A histogram is a certain type of graph available to visualize your data. It is not comparable in any way to a linear (or non-linear) regression, which is statistical test that elucidates how much of the variation in what you are trying to predict, can be accounted for by the dimensions you are using to make your prediction, and it tells you if your model is statistically significant. The procedure also estimates the “Beta” or weight that each dimension is assigned in the regression equation that maximizes the amount of variance your model explains.

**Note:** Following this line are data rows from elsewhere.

DFT results

Task: estimate the r²SCAN shifted to the HSE06 gap result for YRuH5 (Immm, #71).
Answer: a-axis refractive index at 589 nm 2.69, RI at 589 nm (along b) 2.95 and refractive index n_c at 589 nm 2.73

Task: estimate the r²SCAN+rVV10 shifted to the HSE06 gap result for K2ZrBr2Cl4 (C2/m, #12).
Answer: RI at 589 nm (11° from the c axis) 1.84, RI at 589 nm (along b) 1.84 and refractive index at 589 nm in a direction 46° from the a axis 1.91

Q: What does r²SCAN shifted to the HSE06 gap give for BaLaCdNbO6 (P1)?
A: The RI (λ = 589 nm, close to the ac-plane normal) is 2.14, the RI at 589 nm (20° from the c axis) is 2.16 and the refractive index at 589 nm in a direction 49° from the a axis is 2.16.

Q: What does r²SCAN+U shifted to the HSE06 gap give for Ba2CrO4 (Pnma, #62)?
A: The a-axis refractive index at 589 nm is 2.04, the RI at 589 nm (along b) is 1.98 and the refractive index n_c at 589 nm is 1.95.

Task: estimate the r²SCAN+rVV10 shifted to the HSE06 gap result for Ge4Te3Se (R3m, #160).
Answer: refractive index at 589 nm (E ⊥ c) 4.65 and refractive index n_c at 589 nm 5.15

Task: estimate the r²SCAN+rVV10 shifted to the HSE06 gap result for KGe3AsP2 (Pmc21).
Answer: a-axis refractive index at 589 nm 3.57, RI at 589 nm (along b) 3.16 and refractive index n_c at 589 nm 3.68

Q: What does r²SCAN+rVV10 shifted to the HSE06 gap give for Na2PdIBr6 (P1, #1)?
A: The refractive index n at 29° from [010] (λ = 589 nm) is 2.81, the refractive index at 589 nm in a direction 26° from the a axis is 2.47 and the RI at 589 nm (32° from the c axis) is 3.24.

Q: What does r²SCAN+rVV10 shifted to the HSE06 gap give for C12H2F8N2 (P21/c, #14)?
A: The RI at 589 nm (59° from the c axis) is 1.44, the RI at 589 nm (along b) is 2.08 and the refractive index at 589 nm in a direction 28° from the a axis is 2.30.

Task: estimate the r²SCAN shifted to the HSE06 gap result for SrZnO2 (Pna21).
Answer: a-axis refractive index at 589 nm 1.91, RI at 589 nm (along b) 1.87 and refractive index n_c at 589 nm 1.85

Task: estimate the r²SCAN+rVV10 shifted to the HSE06 gap result for Cs3Zr7BCl20 (R-3c, #167).
Answer: refractive index at 589 nm (E ⊥ c) 2.38 and refractive index n_c at 589 nm 2.36

Q: What does r²SCAN+rVV10 shifted to the HSE06 gap give for C13H20BNO2 (P-1)?
A: The refractive index at 589 nm in a direction 49° from the a axis is 1.59, the refractive index n at 6° from [010] (λ = 589 nm) is 1.73 and the RI at 589 nm (46° from the c axis) is 1.76.

Task: estimate the r²SCAN shifted to the HSE06 gap + spin-orbit coupling result for CsBi2Cl7 (Cmmm, #65).
Answer: a-axis refractive index at 589 nm 2.34, RI at 589 nm (along b) 2.52 and refractive index n_c at 589 nm 3.06

Task: estimate the r²SCAN+rVV10 shifted to the HSE06 gap result for C22H44N2O4 (P-1, #2).
Answer: RI at 589 nm (45° from the c axis) 1.56, refractive index n at 35° from [010] (λ = 589 nm) 1.61 and refractive index at 589 nm in a direction 16° from the a axis 1.62

Task: estimate the r²SCAN+U+rVV10 shifted to the HSE06 gap result for KNiRhBr6 (P312, #149).
Answer: refractive index at 589 nm (E ⊥ c) 2.21 and refractive index n_c at 589 nm 2.06

Q: What does r²SCAN+rVV10 shifted to the HSE06 gap give for SrMg2Sb2 (P-3m1, #164)?
A: The refractive index at 589 nm (E ⊥ c) is 3.51 and the refractive index n_c at 589 nm is 3.57.

Q: What does r²SCAN+rVV10 shifted to the HSE06 gap give for C12H8Br2CoN4 (Pnnm, #58)?
A: The a-axis refractive index at 589 nm is 1.89, the RI at 589 nm (along b) is 2.00 and the refractive index n_c at 589 nm is 1.62.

Rb₄SrBr₆ (R3̄c)
functional: r²SCAN+rVV10 shifted to the HSE06 gap
refractive index at 589 nm (E ⊥ c): 1.68
refractive index along the c axis at 589 nm: 1.69

K₂LaBiS₄ (P2/m)
functional: r²SCAN+rVV10 shifted to the HSE06 gap
refractive index (589 nm, nearly ⊥ ab plane): 2.44
n(589 nm) at 3° from the a axis: 2.67
n_b(589 nm): 2.72

C₁₈H₂₈Cl₂F₁₀P₂Pd (P1̄)
functional: r²SCAN+rVV10 shifted to the HSE06 gap
refractive index at 589 nm in a direction 21° from the b axis: 1.63
index of refraction at 589 nm for light polarized 34° from the c-axis: 1.70
refractive index at 589 nm normal to the bc plane: 1.72

Ba3ScMo2O9 (Cm)
functional: r²SCAN+U shifted to the HSE06 gap
n_b(589 nm): 1.15
index of refraction at 589 nm for light polarized 35° from the c-axis: 1.55
n(589 nm) at 35° from the a axis: 1.91

Ce₂SiO₄Te (Pbcm)
functional: r²SCAN+U shifted to the HSE06 gap
refractive index at 589 nm for light polarized along a: 2.38
n_b(589 nm): 2.35
refractive index along the c axis at 589 nm: 2.32

BiAu₅S₄ (P1̄)
functional: r²SCAN shifted to the HSE06 gap
index of refraction at 589 nm for light polarized 24° from the c-axis: 3.53
n(589 nm) at 34° from the a axis: 3.70
refractive index at 589 nm in a direction 34° from the b axis: 4.02

C₇H₈BrNO₂ (P2₁/c)
functional: r²SCAN+rVV10 shifted to the HSE06 gap
n_b(589 nm): 1.72
n(589 nm) at 27° from the a axis: 1.79
index of refraction at 589 nm for light polarized 20° from the c-axis: 1.93

TlSrFe₂Br₈ (P1)
functional: r²SCAN+U+rVV10 shifted to the HSE06 gap
n(589 nm) at 24° from the a axis: 2.01
refractive index at 589 nm in a direction 51° from the b axis: 2.03
index of refraction at 589 nm for light polarized perpendicular to the ab-plane: 2.13

Na₂CaZrSe₄ (P2/m)
functional: r²SCAN+rVV10 shifted to the HSE06 gap
index of refraction at 589 nm for light polarized 42° from the c-axis: 2.61
n_b(589 nm): 2.87
n(589 nm) at 24° from the a axis: 2.98

Tl₂NpI₂Cl₄ (C2/m)
functional: r²SCAN+rVV10 shifted to the HSE06 gap
n_b(589 nm): 2.12
n(589 nm) at 18° from the a axis: 2.15
index of refraction at 589 nm for light polarized 48° from the c-axis: 2.17

Ba₂Ru₃O₉(OH) (P2₁2₁2₁)
functional: r²SCAN shifted to the HSE06 gap
refractive index at 589 nm for light polarized along a: 4.08
n_b(589 nm): 4.05
refractive index along the c axis at 589 nm: 2.77

C₁₇H₁₅FO₃S (P1̄)
functional: r²SCAN+rVV10 shifted to the HSE06 gap
n(589 nm) at 32° from the a axis: 1.68
refractive index at 589 nm in a direction 42° from the b axis: 1.81
index of refraction at 589 nm for light polarized 24° from the c-axis: 1.97

Ba₂SnTe₃ (C2/c)
functional: r²SCAN+rVV10 shifted to the HSE06 gap
refractive index at 589 nm normal to the bc plane: 3.20
refractive index along the c axis at 589 nm: 3.30
n_b(589 nm): 3.42

Ba₄AsH₅ (C2/m)
functional: r²SCAN+rVV10 shifted to the HSE06 gap
index of refraction at 589 nm for light polarized 28° from the c-axis: 2.49
n_b(589 nm): 2.61
n(589 nm) at 42° from the a axis: 2.66

CsYBeSe3 (Cmcm)
functional: r²SCAN+rVV10 shifted to the HSE06 gap
refractive index at 589 nm for light polarized along a: 2.40
n_b(589 nm): 2.26
refractive index along the c axis at 589 nm: 2.39

CaCdUF₈ (I4̄m2)
functional: r²SCAN+U shifted to the HSE06 gap
refractive index at 589 nm (E ⊥ c): 1.55
refractive index along the c axis at 589 nm: 1.53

Calculated properties

According to SG4, the Ni-Ag-Cu compound NiAgCu6 (space group Pmm2) has an electronic density of states near the Fermi level (within about 0.2 eV) of 0.407 states/eV per atom.
According to EAM (force field), WAl2 (space group P6422) (at 2 GPa) has an atomic volume of 16.2 Å³ per atom.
PBEsol on HSE06 geometries gives B$_{\mathrm{Mg}}$ in cubic magnesium monoxide (MgO) (No. 225) (charge 0, spin 1/2, about C3v symmetry, nucleus: Mg with 6 O at 2.05 to 2.38 Å, 3.89 Å from the atom with the most spin, mean of 3 alike) a ²⁵Mg nuclear quadrupole coupling constant of 7.66 MHz and a net spin within the atom's Voronoi cell of 0.009 electrons.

“Collect Everything” is not justified by “because we can.” It’s not justified at all. In 5 years, you are going to be able to collect a great deal more on your fishing expedition, which will worsen your predictions more and more. If you continue with collect everything, I would estimate that as capacity increases you will become more likely to find effects that are not real. At some pony in your collect everything strategy, the real effects that your enterprise needs, will likely become extremely rare because your chances of finding false effects will become the most likely outcome of your non- scientific, non-statistical, nonsense approach to informing your enterprise. And then? After the majority of your predictions fail to materialize- your enterprise will be better off without you.

“totally unscientific terrible practices.” – Love it. Thanks for laying down the truth on “Big Data”

A better title would be something like, ‘How More Data Can Sometimes Outperform A Complex Model.’ Of course, you have not shown that and naturally, professionals already know this. However, this would be a more realistic title.

The problem with Data Science is independence and sample bias. Statistics is a fickle game and sample bias is all but inevitable. Conducting experiments and formulating predictions, based upon data with unknown, questionable (and often dubious) collection methods is an unreasonable responsibility. Example: let us assume your test example was collected from a large magazine publisher who owns X amount of magazines. For simplicity we will say the publisher only has two relevant sports titles. Title S (soccer)= 100 samples &

& title M( Sports illustrated)=100000

samples.

Now because Sports illustrated is listed as representing ALL major sports, we are unable to separate motive of purchase. Does everyone who buys sports illustrated, do so for the soccer coverage? ( I doubt it)

This introduces bias, and false correlation along the regression line. This is the importance of running an independence test, especially if applying a confidence interval.

It is the Quality of Data that is most important not the size, or methods of analysis.

Please keep publishing these posts, they help tons.